Text passage -
*** Begin section ***

Ten months. One million users. $43 million raised. $185 million valuation. Phia, the AI shopping agent co-founded by Phoebe Gates and Sophia Kianni, launched in April 2025 and closed a $35 million Series A in January 2026, led by Notable Capital with participation from Khosla Ventures and returning investor Kleiner Perkins. For a company with 20 people and no traditional marketing budget, these numbers don't happen by accident.
This is a breakdown of how they did it, the product decisions, GTM choices, distribution mechanics, and business model that made it work.
Key Takeaways
- Build the audience before the product. The Burnouts launched a month before Phia. The podcast audience, the social following, and the media relationships were all in place before the first user signed up.
- Your investor list is a marketing asset. Each check Phia took from a celebrity or operator came with a network. The round itself was designed to generate press. Think about who is investing.
- Zero-friction brand onboarding scales faster than sales-led ones. No upfront fee meant 5,000 brands before they had proof. Once they had proof, the data closed the next 1,200. Start with the model that removes every barrier to entry.
- Find the target customer who is also your audience. Phia's founders and their users are the same person. That alignment made founder-led marketing work at a scale and authenticity that paid media cannot replicate.
- Pivot early, pivot on evidence. The desktop-first assumption was wrong. They found out from 500 users before scaling. That correction, before the seed round, before the launch, before any significant spend, cost almost nothing. Finding the same mistake after Series A would have cost everything.
The Problem Phia Team Was Solving
Gates and Kianni started with personal frustration.
Both avid secondhand shoppers, they realized that buying clothes online meant opening dozens of tabs, cross-referencing prices, guessing at resale value, and ultimately hoping they were making a reasonable decision. "The way people shop online hasn't really changed since Amazon launched," Kianni told Glossy. "You can get anything instantly, but the actual experience hasn't evolved."

*** End section ***

Your task -
Please answer these from the article on Phia:
(a) Which firm led the $35 million Series A?
(b) How long before Phia did The Burnouts launch?
(c) To which publication did Kianni say that the way people shop online hasn't really changed since Amazon launched?

Data shown -
*** Begin section ***

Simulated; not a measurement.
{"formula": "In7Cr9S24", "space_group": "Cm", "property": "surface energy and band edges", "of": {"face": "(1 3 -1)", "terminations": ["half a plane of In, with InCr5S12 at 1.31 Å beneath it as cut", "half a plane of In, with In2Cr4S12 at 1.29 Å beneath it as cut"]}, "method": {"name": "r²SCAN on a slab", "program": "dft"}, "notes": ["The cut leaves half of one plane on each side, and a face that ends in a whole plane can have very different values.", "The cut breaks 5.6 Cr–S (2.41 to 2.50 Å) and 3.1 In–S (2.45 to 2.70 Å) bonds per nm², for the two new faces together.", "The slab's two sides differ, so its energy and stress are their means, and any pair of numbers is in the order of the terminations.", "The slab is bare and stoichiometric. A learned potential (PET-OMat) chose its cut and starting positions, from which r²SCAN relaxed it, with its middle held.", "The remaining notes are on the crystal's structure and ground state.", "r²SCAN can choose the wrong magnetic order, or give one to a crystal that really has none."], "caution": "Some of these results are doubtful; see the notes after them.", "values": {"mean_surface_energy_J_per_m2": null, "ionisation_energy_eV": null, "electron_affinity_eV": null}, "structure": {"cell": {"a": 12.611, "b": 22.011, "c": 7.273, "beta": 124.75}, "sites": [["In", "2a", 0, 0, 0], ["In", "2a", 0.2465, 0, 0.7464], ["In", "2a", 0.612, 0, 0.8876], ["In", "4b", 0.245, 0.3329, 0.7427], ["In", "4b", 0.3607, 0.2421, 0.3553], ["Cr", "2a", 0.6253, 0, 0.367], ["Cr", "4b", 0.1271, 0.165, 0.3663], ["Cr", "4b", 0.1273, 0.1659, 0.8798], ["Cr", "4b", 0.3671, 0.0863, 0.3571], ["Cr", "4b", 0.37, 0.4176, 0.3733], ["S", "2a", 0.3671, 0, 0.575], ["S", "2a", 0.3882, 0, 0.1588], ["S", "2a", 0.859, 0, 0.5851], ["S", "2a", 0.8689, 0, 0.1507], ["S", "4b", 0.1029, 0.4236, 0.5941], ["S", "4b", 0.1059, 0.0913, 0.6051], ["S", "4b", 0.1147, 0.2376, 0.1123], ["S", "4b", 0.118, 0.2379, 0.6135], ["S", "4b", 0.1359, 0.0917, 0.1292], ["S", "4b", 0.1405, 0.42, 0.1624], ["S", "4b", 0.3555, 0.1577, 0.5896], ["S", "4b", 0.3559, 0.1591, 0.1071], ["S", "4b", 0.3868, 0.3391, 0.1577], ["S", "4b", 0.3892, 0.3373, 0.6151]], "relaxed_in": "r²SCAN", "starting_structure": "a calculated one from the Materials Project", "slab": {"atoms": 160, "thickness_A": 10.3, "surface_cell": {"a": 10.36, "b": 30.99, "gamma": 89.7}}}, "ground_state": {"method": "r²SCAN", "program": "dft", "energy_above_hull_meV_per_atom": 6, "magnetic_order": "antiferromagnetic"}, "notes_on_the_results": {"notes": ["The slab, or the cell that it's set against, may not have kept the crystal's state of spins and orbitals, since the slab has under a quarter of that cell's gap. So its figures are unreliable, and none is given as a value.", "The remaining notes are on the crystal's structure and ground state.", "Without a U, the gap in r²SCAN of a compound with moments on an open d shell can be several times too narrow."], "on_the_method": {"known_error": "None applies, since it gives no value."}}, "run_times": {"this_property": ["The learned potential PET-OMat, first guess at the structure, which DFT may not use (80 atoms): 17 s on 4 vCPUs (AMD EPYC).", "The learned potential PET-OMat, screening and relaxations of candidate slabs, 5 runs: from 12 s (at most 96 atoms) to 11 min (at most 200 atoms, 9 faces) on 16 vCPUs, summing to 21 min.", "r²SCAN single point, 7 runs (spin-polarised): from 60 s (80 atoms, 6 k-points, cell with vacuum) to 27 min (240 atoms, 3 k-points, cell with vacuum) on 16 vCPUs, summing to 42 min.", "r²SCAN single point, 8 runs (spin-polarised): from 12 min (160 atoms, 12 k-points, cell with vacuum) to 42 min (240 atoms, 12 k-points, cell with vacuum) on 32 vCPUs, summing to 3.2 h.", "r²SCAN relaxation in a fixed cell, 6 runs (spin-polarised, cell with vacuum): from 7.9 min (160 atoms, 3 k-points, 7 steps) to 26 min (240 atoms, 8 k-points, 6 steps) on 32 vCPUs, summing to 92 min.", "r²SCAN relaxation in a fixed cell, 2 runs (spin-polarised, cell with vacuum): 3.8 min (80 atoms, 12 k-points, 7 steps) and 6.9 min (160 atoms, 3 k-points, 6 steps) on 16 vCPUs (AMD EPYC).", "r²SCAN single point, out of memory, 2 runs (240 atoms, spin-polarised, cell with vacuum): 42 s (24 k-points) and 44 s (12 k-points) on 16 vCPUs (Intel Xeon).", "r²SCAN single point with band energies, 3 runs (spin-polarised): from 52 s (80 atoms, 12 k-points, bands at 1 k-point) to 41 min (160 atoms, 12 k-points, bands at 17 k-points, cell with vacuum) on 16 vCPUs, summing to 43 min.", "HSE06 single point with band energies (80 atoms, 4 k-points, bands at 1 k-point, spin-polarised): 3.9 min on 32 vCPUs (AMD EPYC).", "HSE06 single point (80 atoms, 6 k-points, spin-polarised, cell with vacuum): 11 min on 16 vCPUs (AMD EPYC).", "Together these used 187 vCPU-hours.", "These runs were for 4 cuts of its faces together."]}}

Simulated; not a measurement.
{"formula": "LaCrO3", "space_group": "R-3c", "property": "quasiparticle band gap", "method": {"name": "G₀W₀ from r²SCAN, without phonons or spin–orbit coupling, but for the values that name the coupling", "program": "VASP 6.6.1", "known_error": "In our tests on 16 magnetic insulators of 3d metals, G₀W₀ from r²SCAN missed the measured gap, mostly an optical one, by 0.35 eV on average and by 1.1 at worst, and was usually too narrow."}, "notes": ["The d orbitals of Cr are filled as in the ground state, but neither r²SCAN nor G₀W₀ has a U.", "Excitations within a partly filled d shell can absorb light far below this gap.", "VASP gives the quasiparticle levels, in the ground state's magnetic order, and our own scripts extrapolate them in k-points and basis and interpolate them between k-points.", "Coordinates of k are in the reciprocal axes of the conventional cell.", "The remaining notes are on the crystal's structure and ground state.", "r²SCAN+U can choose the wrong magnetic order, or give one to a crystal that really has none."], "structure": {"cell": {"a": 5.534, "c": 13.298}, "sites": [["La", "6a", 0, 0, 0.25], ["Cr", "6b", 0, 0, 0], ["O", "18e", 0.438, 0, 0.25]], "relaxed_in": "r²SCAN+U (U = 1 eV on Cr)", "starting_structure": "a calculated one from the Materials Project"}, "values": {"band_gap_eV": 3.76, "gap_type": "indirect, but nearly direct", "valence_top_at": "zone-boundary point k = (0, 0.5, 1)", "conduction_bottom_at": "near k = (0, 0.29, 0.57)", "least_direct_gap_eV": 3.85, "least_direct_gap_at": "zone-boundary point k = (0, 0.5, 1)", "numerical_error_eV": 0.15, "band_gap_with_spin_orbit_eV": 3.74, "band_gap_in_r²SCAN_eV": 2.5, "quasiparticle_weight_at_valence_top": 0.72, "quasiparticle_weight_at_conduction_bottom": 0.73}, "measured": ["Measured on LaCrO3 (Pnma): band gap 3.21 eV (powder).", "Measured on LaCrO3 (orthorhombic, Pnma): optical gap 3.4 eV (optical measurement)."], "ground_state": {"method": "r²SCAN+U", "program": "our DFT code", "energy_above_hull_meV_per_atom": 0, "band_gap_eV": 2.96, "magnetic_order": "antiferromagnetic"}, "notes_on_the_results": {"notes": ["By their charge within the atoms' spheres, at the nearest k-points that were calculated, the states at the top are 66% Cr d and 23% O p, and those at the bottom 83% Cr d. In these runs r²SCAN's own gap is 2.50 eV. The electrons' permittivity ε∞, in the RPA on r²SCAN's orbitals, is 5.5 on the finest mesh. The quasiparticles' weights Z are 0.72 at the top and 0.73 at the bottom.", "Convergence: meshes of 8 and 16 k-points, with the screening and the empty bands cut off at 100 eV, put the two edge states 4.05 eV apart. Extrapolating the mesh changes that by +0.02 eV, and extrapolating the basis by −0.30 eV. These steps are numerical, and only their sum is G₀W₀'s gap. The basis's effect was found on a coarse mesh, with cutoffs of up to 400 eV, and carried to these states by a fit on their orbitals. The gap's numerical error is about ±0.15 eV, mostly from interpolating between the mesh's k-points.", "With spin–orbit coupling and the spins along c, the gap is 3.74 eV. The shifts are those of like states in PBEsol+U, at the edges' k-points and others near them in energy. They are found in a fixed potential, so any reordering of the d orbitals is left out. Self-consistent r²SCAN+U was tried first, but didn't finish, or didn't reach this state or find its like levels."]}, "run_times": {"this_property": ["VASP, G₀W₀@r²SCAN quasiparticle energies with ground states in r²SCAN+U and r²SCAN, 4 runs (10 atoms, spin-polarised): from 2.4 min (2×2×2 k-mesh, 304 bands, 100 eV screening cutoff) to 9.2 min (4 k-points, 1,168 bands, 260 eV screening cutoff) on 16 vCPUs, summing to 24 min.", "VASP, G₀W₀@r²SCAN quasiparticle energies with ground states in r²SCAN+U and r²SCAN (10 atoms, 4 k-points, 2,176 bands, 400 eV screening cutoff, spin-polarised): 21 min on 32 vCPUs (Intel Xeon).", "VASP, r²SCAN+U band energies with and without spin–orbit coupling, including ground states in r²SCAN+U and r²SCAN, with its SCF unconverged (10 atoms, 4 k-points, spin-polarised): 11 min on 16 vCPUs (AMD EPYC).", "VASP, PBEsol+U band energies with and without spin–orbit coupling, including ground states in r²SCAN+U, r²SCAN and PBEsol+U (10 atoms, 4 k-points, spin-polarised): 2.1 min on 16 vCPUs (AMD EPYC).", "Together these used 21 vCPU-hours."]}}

*** End section ***

Exercise output -
(a) Notable Capital
(b) A month
(c) Glossy